Seguí also highlights the contradictions of the Colombian collective Cine Mujer, where urban, upper-class filmmakers made films about “subaltern” lower-class subject. She warns us against idealizing these collective experiments, but even acknowledging their limitations is instructive. Global inequalities in production meant that only a select few had access to equipment, funding, and technical expertise — looking at the quantity of films made by women in and outside of the West testifies to this gap. (Sarah Maldoror, for example, is credited as the first woman to direct a feature film in Africa — in 1972 — and as Price notes, she still faced difficulties securing funding in late in her career. Super 8 workshops only started dotting Latin America in the mid-1980s.) Though it’s clear that women making films in the Third World faced a more difficult path than their Western counterparts, these comparisons are at times avoided, obscuring the systems of power that shaped filmmakers and the contexts from which they created.
In presenting a vast heterogeneity, the book leaves an open question as to what affirmatively brings these works together. An easy distinction could be made between two rough groupings of filmmakers: those from Europe and the US navigating feminist movements and a sexist arts world, and those in Africa, Asia, and Latin America, with a Third Cinema lineage and an anticolonial lens. This division is certainly too simplistic — complicated by diasporic origins, Western education, class and racial identities, and the actual substance of films — but it does motivate a more comprehensive framework for how women filmmakers relate to the West, to imperialism and its afterlives. We could begin to understand, for example, how the notion of autonomy takes on vastly different meanings in its separate invocations — in the self-reflexive gaze of Pirelli’s camera versus Dhanraj’s documentary-like examination of NGO-backed forced sterilization.
Even with these remaining questions, the invitation for future investigation — enabled by a greatly expanded archive — is one of Feminist Worldmaking’s main triumphs.
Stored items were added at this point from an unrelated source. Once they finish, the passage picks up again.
{"compound": "SrAu4P2", "space_group": "R-3m", "method": "HISS", "DOS within ~0.2 eV of E_F [states/eV per atom]": 0.100}
{"compound": "Mg2SnSiP4", "space_group": "I-4", "method": "DFT (PBEsol)", "second-order elastic constant C13 [GPa]": 56.90, "second-order elastic constant C33 [GPa]": 80.27, "second-order elastic constant C44 [GPa]": 41.89, "Poisson's ratio (Hill)": 0.313, "longitudinal sound speed in the polycrystalline material [km/s]": 6.028, "polycrystalline shear wave velocity [km/s]": 3.146}
{"compound": "CsKRbLaI6", "space_group": "R3", "method": "SevenNet-0 (machine-learned potential)", "B_0 [GPa]": 7}
{"compound": "ordered Cd0.25Zn0.75Te", "space_group": "Pmm2", "method": "DFT-LDA", "formation enthalpy [eV atom⁻¹]": -0.4}
{"compound": "Ba2Sr3Pd", "space_group": "Immm", "system": "-2.4% biaxial strain in the (001) plane", "method": "DFT (r2SCAN)", "DOS within ~0.2 eV of E_F [states/eV per atom]": 0.854, "E_strained − E_unstrained [meV atom⁻¹]": 5.744, "mean in-plane normal stress in the tension-positive convention [GPa]": -0.781}
{"compound": "half-Heusler MgAuSn", "space_group": "F-43m", "method": "DFT (r2SCAN)", "average volume per atom [A^3/atom]": 22, "measured": "volume 21.95 Å³/atom (diffraction)"}
{"compound": "MgCd2Zn2S5", "space_group": "Imm2", "method": "WC", "average volume per atom [A^3/atom]": 22}
{"compound": "NbIr7", "space_group": "Fm-3m", "method": "MACE-MPA-0 (machine-learned potential)", "average volume per atom [A^3/atom]": 15}
{"compound": "LuSbI6", "space_group": "C2", "system": "biaxially strained by +2% in the (001) plane", "method": "HSE06+D3(BJ)", "calculated minimum direct energy gap [eV]": 3.114, "E_strained − E_unstrained [meV atom⁻¹]": 3.486, "mean in-plane normal stress in the tension-positive convention [GPa]": 0.686}
{"compound": "NiAs-type IrSn", "system": "at p = 6 GPa", "method": "GAM", "average volume per atom [A^3/atom]": 19, "measured": "IrSn (P63/mmc) at ambient pressure: volume 19.05 Å³/atom (diffraction)"}
{"compound": "LaScSe2", "space_group": "P4/mmm", "method": "PET-OMat-S (machine-learned potential)", "average volume per atom [A^3/atom]": 25}
{"compound": "Y2Al2Se", "space_group": "R-3m", "method": "DFT (PBEsol)", "room-temperature resistivity [μΩ-cm]": 31}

The book reminds us that feminist visions are abundant, and feminist critique is generative. Through its labor of compiling, translating, restoring, and disseminating, the unfinished project answers Lis Rhodes’s 1979 call to action, for “women who are engaged in research, writing, or filmmaking to discuss and describe our histories, in our own ways, on our own terms. A different history.”
Feminist Worldmaking and the Moving Image (2022), edited by Erika Balsom and Hill Peleg, is published by The MIT Press and is available online and in bookstores.